Now, lever the cover down to get two larger flat blade screwdrivers in, one on each side. Protect the paint.
Turn them so that they are edgewise and hold the can as far down as possible. The paint is not worth protecting on this shock. You may need to change screwdrivers or use pieces of wood to hold the can down. The idea is to put larger and larger pieces to hold the cover down more and more.
This should give you access to the 2 or 3 round rubber donuts, just under the top piece and on the round shaft. Move the rubber bumpers down to get access to the round shaft. That will expose the two flat places milled on the shaft for a 9 mm open-end wrench. Use the 9 mm open-end wrench on the flats and a round Tommy bar in the hole of the top piece. Wrap tape around the wrench to protect the paint. The wrench will hold the spring compressed, and the tools can be removed.
You may be able to turn the top piece now off, but probably not. Use a propane torch to heat it up. No matter how you compress the spring, you may need to heat the top casting to get it off.

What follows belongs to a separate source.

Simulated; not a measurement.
{"formula": "C18H18Cl2N2O2", "space_group": "P-1", "property": "spin–orbit splittings at the band edges", "method": {"name": "r²SCAN with spin–orbit coupling", "program": "dft", "known_error": "In our tests on 11 semiconductors with no atom heavier than tellurium, r²SCAN's split-off energies were typically 5% under the measured ones (in Carrier and Wei, arXiv:cond-mat/0403409), while its gaps are usually too narrow, and its spin splittings have had only one test against measurement (Sakano et al., arXiv:1205.3005)."}, "notes": ["The bands, and so the gap, were made self-consistent with spin–orbit coupling, with no atom moved.", "The crystal has an inversion, which with time reversal keeps every level twofold, so no band's spins are split.", "Coordinates of k are in the reciprocal axes of the conventional cell.", "The remaining notes are on the crystal's structure and ground state.", "In a crystal of molecules, the gap in r²SCAN+rVV10 was typically 35 to 45% narrower than by G₀W₀ in our tests."], "caution": "The crystal's structure or ground state is in some doubt; see the notes after the results.", "values": {"r²SCAN_gap_without_the_coupling_eV": 3.02, "r²SCAN_gap_with_the_coupling_eV": 3.02, "valence_top_at": "zone-boundary point k = (0.5, 0, 0)", "conduction_bottom_at": "zone-boundary point k = (0, 0.5, 0)", "valence_spin_splitting_meV": 0, "valence_spin_splitting_coefficient_α_eV_Å": 0, "conduction_spin_splitting_meV": 0, "conduction_spin_splitting_coefficient_α_eV_Å": 0}, "structure": {"cell": {"a": 4.207, "b": 8.692, "c": 11.758, "alpha": 70.17, "beta": 88.07, "gamma": 83.08}, "sites": [["C", "2i", 0.0214, 0.0171, 0.2266], ["C", "2i", 0.0418, 0.2223, 0.031], ["C", "2i", 0.1454, 0.0666, 0.1107], ["C", "2i", 0.1817, 0.6717, 0.9343], ["C", "2i", 0.2044, 0.8781, 0.7368], ["C", "2i", 0.3047, 0.7214, 0.8181], ["C", "2i", 0.3422, 0.3906, 0.4633], ["C", "2i", 0.3931, 0.5449, 0.3817], ["C", "2i", 0.4512, 0.3471, 0.5821], ["H", "2i", 0.0358, 0.332, 0.358], ["H", "2i", 0.098, 0.8956, 0.2898], ["H", "2i", 0.1062, 0.1886, 0.4927], ["H", "2i", 0.2577, 0.5505, 0.9976], ["H", "2i", 0.3211, -0.0155, 0.0833], ["H", "2i", 0.3059, 0.582, 0.2893], ["H", "2i", 0.412, 0.2277, 0.6465], ["H", "2i", 0.4978, 0.854, 0.6109], ["H", "2i", 0.4816, 0.6389, 0.7912], ["O", "2i", 0.3157, 0.9331, 0.6226], ["N", "2i", 0.2014, 0.2772, 0.4246], ["Cl", "2i", 0.197, 0.2884, 0.8852]], "relaxed_in": "r²SCAN+rVV10", "starting_structure": "a measured one from the Crystallography Open Database"}, "ground_state": {"method": "r²SCAN+rVV10", "program": "dft", "energy_above_hull_meV_per_atom": 232, "magnetic_order": "none"}, "notes_on_the_results": {"notes": ["Without the coupling, neither edge is a threefold level that lies clear of the other bands, so no split-off energy is given.", "The remaining notes are on the crystal's structure and ground state.", "Its volume ends 9% smaller and its cell's a ends 6% shorter than in the measured structure from which it began. The calculation leaves out thermal and zero-point expansion."]}, "run_times": {"this_property": ["r²SCAN single point, 2 runs (42 atoms): 6 s (30 k-points) and 15 s (108 k-points) on 16 vCPUs (AMD EPYC).", "r²SCAN single point with band energies, 2 runs (42 atoms, 30 k-points): 6 s (bands at 14 k-points) and 12 s (bands at 106 k-points) on 16 vCPUs.", "r²SCAN+SOC single point with band energies (42 atoms, 30 k-points, with a search for the band edges over many further k-points): 27 s on 16 vCPUs (AMD EPYC).", "Together these used 18 vCPU-minutes."]}}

Avoid burning the rubber in the top bushing. Set the temperature to boiling water (read; sizzle spit), which should be enough to turn the top off. Let it cool gradually. With one hand holding the cover down, carefully remove the 9 mm wrench with the other. Remove the cover and spring.
Two person disassembly
Put the shock upright in a vise and tighten it on the bottom (eye) mounting part. Grab the can, or shock cover, with both hands and pull it down against the spring. It must be pulled down about 1,” Have your helper use a screwdriver to slide the rubber donuts down 1/2″ to expose the shaft. Now slip a 9 mm open end wrench onto the two flats that are on the shaft. With the wrench on the flats, the can no longer needs to be held. The wrench will hold the can down and the compressed spring. Put a round tommy bar in the top (eye) mounting hole and unscrew the top. The aluminum top will usually need some heat to free it up.

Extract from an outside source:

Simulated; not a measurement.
{"formula": "ScHf2InC", "space_group": "P4/mmm", "property": "plasma frequency and Fermi velocity", "method": {"name": "r²SCAN", "program": "The DFT code and BoltzTraP2 26.3.1", "known_error": "In our tests on 28 metals, its plasma frequencies missed the measured ones by 13% in the median and were mostly too high, most of all in the magnets Fe and FeSn, at 1.7 and 2.6 times the measured."}, "notes": ["BoltzTraP2 interpolated the bands from 210 irreducible k-points. The sums over the Fermi surface are at 300 K, without spin–orbit coupling. The plasma frequency is Drude's, unscreened. All electrons are taken to have one mean free path λ, which isn't calculated. Correlations that make electrons heavier are left out."], "structure": {"cell": {"a": 4.5, "c": 4.521}, "sites": [["Sc", "1a", 0, 0, 0], ["Hf", "2e", 0, 0.5, 0.5], ["In", "1c", 0.5, 0.5, 0], ["C", "1b", 0, 0, 0.5]], "relaxed_in": "r²SCAN", "starting_structure": "a calculated one from the Alexandria database"}, "values": {"plasma_frequency_eV": 3.76, "rms_fermi_velocity_1e5_m_per_s": 4.81, "resistivity_times_mean_free_path_1e-16_ohm_m2": 16.7, "lowest_plasma_frequency_eV": 3.69, "highest_plasma_frequency_eV": 3.91, "resistivity_times_mean_free_path_along_best_axis_1e-16_ohm_m2": 15.4, "resistivity_times_mean_free_path_along_worst_axis_1e-16_ohm_m2": 17.4}, "ground_state": {"method": "r²SCAN", "program": "dft", "energy_above_hull_meV_per_atom": 62, "magnetic_order": "none"}, "notes_on_the_results": {"notes": ["The plasma frequency is 3.69 eV in the ab plane and 3.91 along c, with a root mean square of 3.76. On their own k-mesh, these sums have 0.43 states per eV and atom at the Fermi level.", "The resistivity times λ is 17.4 × 10⁻¹⁶ Ω m² in the ab plane and 15.4 along c, with a harmonic mean of 16.7."]}, "run_times": {"this_property": ["r²SCAN single point with band energies, 3 runs (5 atoms, 432 k-points): from 13 s (bands at 90 k-points) to 23 s (bands at 320 k-points) on 4 vCPUs (AMD EPYC), summing to 52 s.", "BoltzTraP2, band interpolation and Boltzmann transport, 2 runs (5 atoms, 2 bands): 4 s (90 irreducible k-points) and 4 s (210 irreducible k-points) on 4 vCPUs (Intel Xeon).", "Together these used 4.0 vCPU-minutes."]}}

Testing the Boge hydraulic unit
With the top removed, compress the can, remove the wrench, and carefully release pressure on the spring. Remove the spring. Screw the top back onto the shaft a bit, as this gives you a place to grab. Slowly move the shaft up and down several times. If you feel any “free” places, then it is bad. The pressure required to go one way isn’t the same as the other way. It should go in easily and come out much harder. For this test, it must be vertical, which is the normal operating position.
To remove the /2 hydraulic unit, I use a strap wrench. It won’t crush the unit. A pipe wrench may be used if it is to be replaced anyway. Heat may be needed, but only on the aluminum casting, not the steel hydraulic unit.

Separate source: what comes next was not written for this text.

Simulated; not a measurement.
{"formula": "Ba2Lu2O5", "space_group": "P4/mmm", "property": "band gap under pressure", "method": {"name": "r²SCAN, from cells of slightly less and more volume with the shape and atoms relaxed, at 0 K", "program": "dft", "known_error": "In our tests of r²SCAN on nine mostly stiff crystals without moments, the gap's dE/d ln V was on average 1.0 eV from the measured one and its dE/dP 7 meV per GPa, though a soft crystal's error per GPa can be many times that."}, "notes": ["The remaining notes are on the crystal's structure and ground state.", "The gap in r²SCAN is typically 20 to 30% too narrow, by our tests."], "caution": "Some of these results are doubtful; see the notes after them.", "structure": {"cell": {"a": 4.307, "c": 8.331}, "sites": [["Ba", "1a", 0, 0, 0], ["Ba", "1b", 0, 0, 0.5], ["Lu", "2h", 0.5, 0.5, 0.2465], ["O", "1c", 0.5, 0.5, 0], ["O", "4i", 0, 0.5, 0.2869]], "relaxed_in": "r²SCAN", "starting_structure": "a calculated one from the Open Quantum Materials Database"}, "values": {"gap_slope_with_pressure_meV_per_GPa": null, "gap_slope_with_log_volume_eV": null, "least_direct_gap_slope_with_log_volume_eV": -1.86, "hydrostatic_bulk_modulus_GPa": 102}, "ground_state": {"method": "r²SCAN", "program": "dft", "energy_above_hull_meV_per_atom": 68, "band_gap_eV": 2.36, "magnetic_order": "none"}, "notes_on_the_results": {"notes": ["With 2% less and more volume (steps of 0.02 in ln V), and the shape and atoms relaxed, the pressure changes by +2.11 and −1.95 GPa, which is a bulk modulus of 102 GPa. Each 1% of volume changes a by 0.23% and c by 0.54%.", "The r²SCAN gap changes by −29 meV when squeezed and by +16 meV when stretched. Those make no single slope, as the top of the valence bands moves to another k-point when stretched. The squeezed side alone gives a dE/d ln V of 1.46 eV and the stretched side 0.80, and neither counts as a result.", "The least direct gap changes by +37 meV when squeezed and by −37 meV when stretched, so its dE/d ln V is −1.86 eV and its dE/dP is 18.3 meV per GPa.", "The remaining notes are on the crystal's structure and ground state.", "Another structure of this formula, one built by analogy in space group Pbam, lies 38 meV per atom below the crystal."]}, "run_times": {"this_property": ["r²SCAN relaxation in a fixed cell, 2 runs (9 atoms, 294 k-points): 16 s (1 step) and 17 s (2 steps) on 4 vCPUs (AMD EPYC).", "r²SCAN relaxation in a fixed cell, 3 runs (9 atoms, 294 k-points): from 7 s (1 step) to 17 s (4 steps) on 16 vCPUs (AMD EPYC), summing to 37 s.", "r²SCAN single point with band energies, 3 runs (9 atoms, 64 k-points): from 11 s to 13 s (both of those: bands at 26 k-points) on 4 vCPUs (AMD EPYC), summing to 36 s.", "Together these used 14 vCPU-minutes."]}}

Your first one may be a struggle, but all of the rest of them will be easy. The /6’s are much harder to remove due to a change in the top piece. The spring must be compressed much more. It takes two people.
I highly recommend inspecting the holes in the covers where they barely slip over the castings. You need to remove any burrs. Make sure that they slip on and off easily. This will make it easier to assemble.
To reassemble, heat the /2 aluminum parts, or they will unscrew later. The /5 needs some serious torque or use Locktite (glue) as it can unscrew too.
Upon reassembly, inspect the place where the top and bottom covers telescope together. If they aren’t aligned properly, they will rub together and self-destruct. See photo.
See the large gap on the left side and almost nothing on the right side? If they are not equalized, you run a good chance of them rubbing against each other. I have seen them wear entirely through the metal. The same thing applies to the rear shock of the /2.
Occasionally I have been able to rotate the cover and fix the gap error. Usually, this doesn’t work, and it must be shimmed.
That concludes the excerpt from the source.